Two years before Rossano Brazzi met a fiery end behind the wheel of a Miura in The Italian Job, this Lamborghini Miura was delivered to its first owner, Mr Thomas Cook. Yes, that one. Not only was this car owned by a world-famous travel company boss, but it was also the first right-hand drive (guida destra) Miura, something that earned it the responsibility of being Lamborghini's London motor show car. It's properly famous, appearing in black and white pics as suited and booted onlookers drooled over it.
Interestingly, chassis 3198 was originally finished with a blue over white paint scheme for its appearance at 'Salone Londra', but Cook had ordered it to come in the Rosso Miura with silver shown here. It was sent back to the factory after its 1967 motor show reveal and refinished in Cook's spec, which included Nero trim with Nero wheel spinners that, by coincidence, make it almost an identical match to the movie car that came two years after. Only the spinners are in the wrong colour. A quick rattle can job could fix that.
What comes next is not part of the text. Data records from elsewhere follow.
Relaxed surfaces of GeGa2Pt2 (P-3m1)

Miller indices refer to the conventional cell with roughly a = 4.2 Å, c = 5.4 Å. A slab's termination, or an adsorbate's site, needn't be the most stable one. Unless it was free, the lattice is the bulk crystal's, which may come from another functional.

A (01-11) slab (10 Ga, 5 Ge and 10 Pt atoms), relaxed in r2SCAN:
25
Lattice="4.2181 0 0 -2.1091 6.5522 0 0 0 28.2232" pbc="T T F"
Ga 2.109 4.462 7.415
Pt 0 5.794 7.874
Ge 0 0.643 7.951
Pt 2.109 2.06 8.133
Ga 0 3.386 8.747
Ga 0 5.658 10.408
Ge 2.109 1.992 10.662
Pt 0 0.466 10.819
Pt 0 3.292 11.434
Ga 2.109 4.772 11.936
Ga 0 1.17 13.267
Pt 2.109 2.654 13.798
Ge 0 4.073 14.112
Pt 2.109 5.493 14.425
Ga 2.109 0.424 14.956
Ga 2.109 3.374 16.288
Pt 0 4.854 16.789
Pt 2.109 1.129 17.404
Ge 2.109 6.155 17.561
Ga 0 2.489 17.815
Ga 0 4.76 19.477
Pt 2.109 6.087 20.09
Ge 2.109 0.951 20.272
Pt 0 2.353 20.349
Ga 2.109 3.685 20.808

A (10-10) slab (16 Ga, 8 Ge and 16 Pt atoms), relaxed in r2SCAN:
40
Lattice="5.4394 0 0 0 8.4363 0 0 0 28.832" pbc="T T F"
Ge 0.686 0 7.01
Pt 1.035 1.978 8.433
Ga 3.641 2.062 8.435
Ga 3.641 6.374 8.435
Pt 1.035 6.458 8.433
Ga 2.048 4.218 8.764
Pt 4.578 4.218 9.465
Ga 2.094 0 9.608
Pt 4.604 0 9.574
Ge 0.178 2.202 10.774
Ge 0.178 6.235 10.774
Ga 3.431 4.218 11.739
Pt 1.014 0 11.979
Ga 3.556 0 11.95
Pt 0.958 4.218 12.19
Ga 2.004 2.1 13.23
Pt 4.498 2.133 13.159
Ga 2.004 6.336 13.23
Pt 4.498 6.303 13.159
Ge 0.1 0 14.361
Ge 5.339 4.218 14.471
Ga 3.436 2.118 15.602
Ga 3.436 6.318 15.602
Pt 0.942 2.085 15.673
Pt 0.942 6.351 15.673
Pt 4.481 0 16.642
Ga 1.884 4.218 16.882
Pt 4.426 4.218 16.853
Ga 2.009 0 17.093
Ge 5.262 2.016 18.058
Ge 5.262 6.42 18.058
Ga 3.345 4.218 19.224
Pt 0.836 4.218 19.258
Pt 0.862 0 19.367
Ga 3.391 0 20.068
Ga 1.799 2.156 20.397
Pt 4.404 2.24 20.399
Pt 4.404 6.196 20.399
Ga 1.799 6.28 20.397
Ge 4.753 4.218 21.822

A (01-12) slab (24 Ga, 12 Ge and 24 Pt atoms), relaxed in r2SCAN:
60
Lattice="8.4363 0 0 0 9.1085 0 0 0 27.309" pbc="T T F"
Ga 0 6.045 7.187
Pt 1.978 7.616 7.334
Pt 6.458 7.616 7.334
Ge 0 0.005 7.357
Ga 4.218 6.458 7.374
Ge 2.126 3.017 9.168
Ge 6.31 3.017 9.168
Ga 2.08 6 9.159
Ga 6.356 6 9.159
Ga 2.202 0.053 9.26
Ga 6.234 0.053 9.26
Pt 0 1.615 9.265
Pt 0 4.509 9.256
Pt 4.218 4.557 9.252
Pt 4.218 1.662 9.461
Ga 0 9.02 11.118
Ga 4.218 9.024 11.244
Ge 4.218 6.003 11.35
Pt 2.113 7.524 11.288
Pt 6.323 7.524 11.288
Ge 0 6.017 11.393
Ga 0 2.891 11.559
Pt 2.114 4.432 11.59
Pt 6.323 4.432 11.59
Ga 4.218 2.937 11.691
Pt 0 1.161 13.357
Pt 4.218 1.176 13.492
Ga 2.083 2.75 13.496
Ga 6.353 2.75 13.496
Ge 2.082 8.79 13.655
Ge 6.354 8.79 13.655
Ga 2.083 5.722 13.813
Ga 6.353 5.722 13.813
Pt 4.218 7.296 13.817
Pt 0 7.311 13.952
Ga 4.218 5.535 15.618
Pt 2.114 4.04 15.719
Pt 6.323 4.04 15.719
Ga 0 5.581 15.75
Ge 0 2.455 15.916
Pt 2.113 0.948 16.021
Pt 6.323 0.948 16.021
Ge 4.218 2.469 15.959
Ga 4.218 8.557 16.065
Ga 0 8.561 16.191
Pt 4.218 6.81 17.848
Pt 0 6.857 18.044
Ga 2.202 8.419 18.049
Ga 6.234 8.419 18.049
Pt 4.218 3.915 18.057
Pt 0 3.963 18.053
Ge 2.126 5.455 18.141
Ge 6.31 5.455 18.141
Ga 2.08 2.472 18.15
Ga 6.356 2.472 18.15
Ga 4.218 2.014 19.935
Pt 1.978 0.856 19.975
Pt 6.458 0.856 19.975
Ge 0 8.467 19.952
Ga 0 2.427 20.122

There's no question about it, this example has been maintained like the star it began life as, moving from collection to collection and bringing a full suite of history and paperwork with it. It was even inspected by none other than Valentino Balboni in the early noughties, earning it factory certification and no doubt the added value to go with it. The owner at the time went on to display the car in the Rotunda of the Royal Automobile Club in 2010, so its existence has remained glamourous throughout. Following that, the car was mechanically refreshed in 2013, before being fully restored in 2018-19. Hence it looks factory fresh right now, 54 years after it was built.
And, somewhat against the odds given its status, this car has managed to accrue 62,000 miles. Not loads for a car from 1967, granted, but given that most cars with this sort of story end up stationary in a collection, it's not a bad effort. Perhaps it's included a few jaunts up the Italian Alps. Apparently, engine, gearbox and chassis numbers are all matching, and we'd bet that most (if not all) of the 3.9-litre V12's original 355 horses are still present and correct thanks to the recent work. Many still consider the Miura to be the world's first true supercar, and it's easy to see why. This is a road car that's capable of 172mph, which must have seemed frighteningly fast in the sixties.
Of course, what has ensured this car bears a £1.4m asking price is its story - it's a fantastic piece of Lamborghini history. But this being a Miura, it's only about mid-table value-wise in the PH classifieds, with another '67 car, a P400 S with only 24k on the clock, on offer for a quarter of a million less. An SV can still command two million. Wherever it ends up next and whatever it costs the next owner, expect the P400 to continue living the high life; a Miura was never intended for anything less.